* [Your assignment]
According to the selected excerpt on layer properties in a slideshow/media presentation, what is the default value of the size property in the exemplary embodiment?

* [Selected excerpt]
== Segment start ==
The layout may be a dictionary of layer descriptions. A
slideshow/media presentation may have one layer, such as the
background layer, or may have multiple layers. Each layer may have
a certain set of properties that will define its visual appearance.
These properties may include background color, position and size
(i.e., related to the actual output context), a list of supported
effect presets, a list of supported transition presets, a list of
supported filter presets, or a list of supported size frames. Other
properties for defining a layer's visual appearance may be
used.
[0057] Several examples of layer properties will be illustrated.
FIG. 10A illustrates an example of the position property. The
position property may define the relative position of the layer
with respect to the output context. In an exemplary embodiment, the
supported values for the position property range from (0,0) to
(2,2). The type of value may be a string with a format (X,Y), and
the default layer position may be (0,0) (i.e., bottom left corner
of the output context). FIG. 10B illustrates an example of the size
property. The size property may define the relative size of the
layer with respect to the output context. In an exemplary
embodiment, the supported values range from (0,0) to (2,2). The
type of value may be a string with a format (W,H). The default size
may be (2,2), which means the layer will cover the whole output
context. FIG. 10C illustrates an example of a z-position property.
The z-position may define the z-order of layers. For example, the
background layer of a slideshow/media presentation may have a
z-position of "0." Other optional layers may have higher z values.
The optional layers may be stacked on top of the background layer
when displayed. The default value may be "0," and the type of value
may be floating point number. FIG. 10D illustrates an example of
the base period property. The base period property may define the
scale of time for the layer. For example, a default base period of
one may be defined. A style may change the base period to three. In
this example, the playback on this layer will happen at three times
real time. The type of value may be a floating point number.
== Segment end ==
* [Supplied data]
== Segment start ==
| Formula | Symmetry | System | Method | Remark | Ionization potential [eV] |
|---|---|---|---|---|---|
| orthorhombic CH3N5OCa | Pbcm | (100) facet, from the bulk band edges | ML-DFT-HSE06 | - | 6.60 |
| monoclinic Gd2OTe2 | P21/c | (001) facet, from the bulk band edges | ML-DFT-r2SCAN | - | 5.54 |
| monoclinic La2CuAlO6 | P21/c | (10-4) facet, from the bulk band edges | ML-r²SCAN+rVV10 | - | 6.34 |
| hexagonal Na2TiV2Se6 | P63mc | (10-13) facet, from the bulk band edges | ML-r²SCAN+rVV10 | - | 4.86 |
| Sr2Ga2GeO7 | P-421m | (101) surface, from the bulk band edges | ML-DFT-r2SCAN | - | 6.45 |
| BaBiAgSe2S | Cmcm | (010) surface, from the bulk band edges | ML-r²SCAN+rVV10 | - | 4.99 |
| orthorhombic Ba2Ge | Pnma | (001) facet, from the bulk band edges | ML-DFT-r2SCAN | - | 1.95 |
| monoclinic Sr2BSb2I | P21/m | (10-3) facet, from the bulk band edges | ML-DFT-r2SCAN | - | 3.96 |
| CaSm2PtO5 | P4/mbm | (100) surface, from the bulk band edges | ML-DFT-r2SCAN | 4f levels left out | 2.86 |
| rhombohedral LiClO3 (lithium chlorate) | R-3c | (10-11) facet, from the bulk band edges | ML-DFT-r2SCAN | - | 7.63 |
| trigonal InMoO4 | P-3m1 | (0001) facet, from the bulk band edges | ML-DFT-HSE06 | - | 7.53 |
| monoclinic BaUI6 | Cc | (010) facet, from the bulk band edges | ML-r²SCAN+rVV10 | - | 6.08 |
| trigonal CaAs2O6 | P-31m | (10-11) facet, from the bulk band edges | ML-DFT-r2SCAN | - | 8.28 |
| trigonal Sr5Y2Te2S6 | P-3m1 | (0001) facet, from the bulk band edges | ML-DFT-HSE06 | - | 6.12 |
| monoclinic TbAgSn2S4 | P2/m | (102) facet, from the bulk band edges | ML-DFT-r2SCAN | 4f levels left out | 4.39 |
| MnHfS3 | C2/c | (100) surface, from the bulk band edges | ML-r²SCAN+U | - | 5.10 |
| tetragonal K2Zn13Se14 | P-4m2 | (112) facet, from the bulk band edges | ML-DFT-HSE06 | - | 5.72 |
| tetragonal Rb4TlCl5 | I4/m | (301) facet, from the bulk band edges | ML-r²SCAN+rVV10 | - | 5.62 |
| rhombohedral KPF6 (potassium hexafluorophosphate) | R-3 | (10-11) facet, from the bulk band edges | ML-DFT-r2SCAN | - | 9.29 |
| orthorhombic dysprosium orthoferrite | - | (100) facet, from the bulk band edges | ML-r²SCAN+U | 4f levels left out | 6.28 |
| AuScSe2 | R-3m | (0001) surface, from the bulk band edges | ML-DFT-HSE06 | - | 5.68 |
| monoclinic CsNaSi2O5 | P21/c | (011) facet, from the bulk band edges | ML-DFT-HSE06 | - | 6.14 |
| K2SnAs2 | Ibam | (010) surface, from the bulk band edges | ML-r²SCAN+rVV10 | - | 3.20 |
| trigonal YTa7O19 (yttrium heptatantalate) | P321 | (10-10) facet, from the bulk band edges | ML-DFT-HSE06 | - | 8.47 |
Surrogate-model predictions for known or invented materials:

When Mn4AlSn4O14 (I212121) is calculated with ML-HSE06, the predicted band gap is 1.75 eV.
When a-Si18.4Zr6.5Ba5.8Al5.4O63.8 is calculated with ML-r2SCAN with HSE06's shift (remark: a learned potential made the glass; this method failed a lab check), the predicted optical band gap (Tauc) is 5.86 eV.
When the (012) surface plane of UTl2Te3Se3 (Pmma) is calculated with ML-r2SCAN+rVV10, the E_surf is 0.33 J m⁻².
When a dilute Zr impurity in Re (P63/mmc) is calculated with ML-r2SCAN, the enthalpy of solution from the pure element is 0.57 eV.
When a-Al17Si15.9Zr3.3O63.8 is calculated with ML-r2SCAN+rVV10 (remark: a learned potential made the glass), the density (d) is 2.90 g/cm^3.
When Zr3CoNiAgAl3 (P-6) is calculated with ML-r2SCAN, the rigidity modulus is 72 GPa.
We ran ML-r2SCAN, quasi-harmonic to first order on YAuGe (P-62m) and found that its mean linear thermal expansion coefficient at 300 K from r2SCAN is 13.7 ppm/°C.
When a dilute Cu impurity in Nb (P63/mmc) is calculated with ML-r2SCAN, the enthalpy of solution from the pure element is 0.44 eV.
We ran ML-r2SCAN on BaZn2AlGe (I4mm) and found that its ΔHf is -0.38 eV/atom.
We ran ML-r2SCAN with HSE06 band edges on the Si_P defect in Zn7P10 (Fdd2) (in the growth that favours it most) (remark: further charges may be stable) and found that its midgap formation energy is 0.89 eV.
We ran ML-r2SCAN with HSE06 band edges on HfZn2 on BP(001) (remark: this method failed a lab check) and found that its Schottky barrier to the conduction band is 1.01 eV.
When Ba2Fe14Ge5Ir2Au4 (Pmc21) is calculated with ML-r2SCAN, the ΔHf is -0.13 eV/atom.
We ran an ML model of a learned potential on a-GaGeSbSe (atomic ratio Ga:Ge:Sb:Se = 8:26:11:55) and found that its mass per unit volume is 4.80 g/cm^3.
We ran ML-r2SCAN on BaLa3LuSi3O13 (P63) and found that its mh is 6.4 m_0.
We ran ML-r2SCAN+rVV10 with HSE06 band edges on the Cd_K defect in K2CdCl4 (I4/mmm) (in the growth that favours it most) (remark: further charges may be stable) and found that its midgap formation energy is 0.07 eV.
When Zn4H7W4N4 (R3m) is calculated with ML-r2SCAN, the rigidity modulus is 73 GPa.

# ML estimates for real and hypothetical materials

Task: estimate the ML-r2SCAN result for a neutral N vacancy (V_N) in orthorhombic Ba5Al2Si2N8 (#60) (at the N-rich extreme).
Answer: E_f 3.75 eV

Task: estimate the ML-r2SCAN+rVV10 result for a neutral W vacancy (V_W) in hexagonal WSeS (#186) (at the W-rich extreme).
Answer: E_f 6.07 eV

Task: estimate the ML-r2SCAN result for a neutral Ni vacancy (V_Ni) in orthorhombic scandium nickel germanide ScNiGe (#62) (at the Ni-rich extreme).
Answer: E_f 1.53 eV

Q: What does ML-r2SCAN+rVV10 give for a neutral S vacancy (V_S) in orthorhombic Pb5SeS4 (#36) (at the S-rich extreme)?
A: The E_f is 2.32 eV.

Q: What does ML-r2SCAN give for a neutral Ca vacancy (V_Ca) in triclinic calcium osmium nitride Ca4OsN4 (#2) (at the Ca-rich extreme)?
A: The E_f is 3.46 eV.

Q: What does ML-r2SCAN give for a neutral N vacancy (V_N) in orthorhombic hafnium nitride Hf2N (#58) (at the N-rich extreme)?
A: The E_f is 4.18 eV.

Q: What does ML-r2SCAN+U give for a neutral O vacancy (V_O) in monoclinic lithium nickel gallium oxide LiNi3GaO5 (#12) (at the O-rich extreme)?
A: The E_f is 4.78 eV.

Q: What does ML-r2SCAN give for a neutral La vacancy (V_La) in trigonal intermetallic La2Ag4Ga3Al (#143) (at the La-rich extreme)?
A: The E_f is 4.02 eV.

Q: What does ML-r2SCAN give for a neutral O vacancy (V_O) in monoclinic NaLa(SeO3)2 (#14) (at the O-rich extreme)?
A: The E_f is 2.68 eV.

Q: What does ML-r2SCAN give for a neutral O vacancy (V_O) in triclinic Ba2Sc6Sn6Te3O23 (#2) (at the O-rich extreme)?
A: The E_f is 3.48 eV.

Task: estimate the ML-r2SCAN result for a neutral O vacancy in Mg3Sc4O8 (R-3m) (O-rich).
Answer: E_f 6.66 eV

Q: What does ML-r2SCAN give for a neutral Cu vacancy (V_Cu) in monoclinic yttrium copper carbide Y6Cu2C (#14) (at the Cu-rich extreme)?
A: The E_f is 1.01 eV.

Estimates from a network trained on simulations for known or invented materials (not calculations):

1. ULi₁₂N₆ (R3̄): ML-DFT-r2SCAN hole eff. mass 2.59 m_e
2. BaSr3O4 (Pm-3m): ML-DFT-r2SCAN bulk elastic modulus 87 GPa
3. Mo3Ga on amorphous HfO2: ML-DFT-r2SCAN (remark: a learned potential made the glass) unrelaxed work of adhesion 1.68 J m-2
4. IrHfSr₄O₈ (Cmmm): ML-DFT-HSE06 predicted band gap E_g 1.49 eV
5. Ga₄CuIrY₂ (Amm2), neutral Y monovacancy (VY), Y-rich: ML-DFT-r2SCAN ΔE_f 3.52 eV
6. (101̄1)-oriented Mg₄Sm₃LaSi₄ surface (P6/mmm): ML-RPBE RPBE-calculated adsorption energy E_ads for OH -2.03 eV
7. Mg₁₆Co₇Sc₆ (Fm3̄m), neutral Sc monovacancy (VSc), Sc-rich: ML-DFT-r2SCAN ΔE_f 1.98 eV
8. Cu₂Sc₅Te (I4/mcm): ML-DFT-r2SCAN plasma energy 1.90 eV
9. PtAu on top of Al₂O₃: ML-DFT-r2SCAN (remark: a learned potential made the glass) unrelaxed work of adhesion 0.76 J m-2
10. Ru (ruthenium) (P6₃/mmc), Ga as a dilute alloying solute: ML-DFT-r2SCAN E_sol relative to the pure solute element -0.06 eV
11. (111)-oriented In₄RhMg surface (I4/mcm): ML-RPBE RPBE adsorption energy of H -0.06 eV
12. (201̄)-oriented Ba₇Ni₅ surface (C2/m): ML-DFT-r2SCAN work function φ 2.37 eV
13. TaTiMnO₆ (P4₂nm): ML-DFT-HSE06 predicted band gap E_g 2.60 eV
14. Ir₃NiSr₂Sb₄ (P4̄m2): ML-DFT-r2SCAN plasma energy 3.83 eV
15. C2/m BiS2(10-1) on Pnma YF3(101): ML-r²SCAN+rVV10 with HSE06 band edges E_v(film) - E_v(substrate) 5.23 eV
16. Ar(111) [Fm3̄m]/ZrGe₂(001) [Cmcm]: ML-r²SCAN+rVV10 (remark: this method failed a lab check) work of separation (WoS) 0.21 J m-2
Crystal  Functional  Remark  Result
Bi2Te3 monolayer in contact with Pb(110)  ML-r2SCAN+rVV10 with HSE06 band edges  this method failed a lab check  Schottky barrier Φn -0.77 eV
melt-quenched amorphous 55HfO2·24MgO·12SiO2·9TiO2  ML-r2SCAN with HSE06's shift  a learned potential made the glass; this method failed a lab check  predicted Tauc band gap 4.47 eV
crystal	symmetry	case	theory	remark	result
K3TlPr4Te8	R-3m, rhombohedral	neutral praseodymium-site vacancy, Pr-rich	ML-r²SCAN+rVV10	-	defect formation energy 6.85 eV
Th5Sc3	Cmmm	(010) surface	ML-r2SCAN	-	work function 3.37 eV
Mg9VS3O10	P21, monoclinic	hydrogen in an interstitial position	ML-r²SCAN+rVV10 with HSE06 band edges	further charges may be stable	transition level above valence band (+1/0) 1.24 eV
AgRuF6	R-3, rhombohedral	at 300 kelvin	ML-r2SCAN	-	isotopically pure lattice thermal conductivity 0.91 W/(m K)
Sr2Pt2Zn3	C2/m, monoclinic	-	ML-r2SCAN	-	shear modulus 27.5 GPa
amorphous ZrAlTaTiOx (Zr:Al:Ta:Ti = 35:34:16:15)	-	-	ML-r²SCAN+rVV10	a learned potential made the glass	density 5.15 g/cm³
K2PaI2Br4	C2/m, monoclinic	-	ML-r²SCAN+rVV10	-	estimated band gap 1.21 eV
SrHfV2O8	C2/m	-	ML-r²SCAN+U	-	shear modulus 33.5 GPa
formula; theory; free energy of segregation to grain boundaries [eV]
Cu with Hf in solid solution (500 K); ML-DFT-r2SCAN; -0.86
Cu with Be in solid solution (800 K); ML-DFT-r2SCAN; -0.40
Ir in Al at 750 K; ML-DFT-r2SCAN; -0.62
Au with Sb in solid solution (900 K); ML-DFT-r2SCAN; -0.33
Ni with Tl in solid solution (650 K); ML-DFT-r2SCAN; -0.97
Tl in Au at 850 K; ML-DFT-r2SCAN; -0.37
In in Ru at 500 K; ML-DFT-r2SCAN; -0.75
Au with Al in solid solution (600 K); ML-DFT-r2SCAN; -0.29
Ru with B in solid solution (550 K); ML-DFT-r2SCAN; -1.67
Sb in Ti at 750 K; ML-DFT-r2SCAN; -0.30
Ag with Mg in solid solution (500 K); ML-DFT-r2SCAN; -0.14
Al with Ir in solid solution (900 K); ML-DFT-r2SCAN; -0.62
S in Ni at 500 K; ML-DFT-r2SCAN; -1.26
Mo with Bi in solid solution (600 K); ML-DFT-r2SCAN; -1.64
Pt with O in solid solution (750 K); ML-DFT-r2SCAN; -0.48
Cr in Cu at 650 K; ML-DFT-r2SCAN; -0.30
Pd in hcp Co at 500 K; ML-DFT-r2SCAN; -0.26
W with Tc in solid solution (450 K); ML-DFT-r2SCAN; -0.67
Sn in hcp Co at 750 K; ML-DFT-r2SCAN; -0.56
Ru with Bi in solid solution (900 K); ML-DFT-r2SCAN; -1.02
Al with Nb in solid solution (550 K); ML-DFT-r2SCAN; -0.38
Ru with Co in solid solution (550 K); ML-DFT-r2SCAN; -0.33
Cu with Tl in solid solution (500 K); ML-DFT-r2SCAN; -0.75
Cu with Ba in solid solution (800 K); ML-DFT-r2SCAN; -2.27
== Segment end ==
* [Exercise result]
(2,2), which means the layer will cover the whole output context.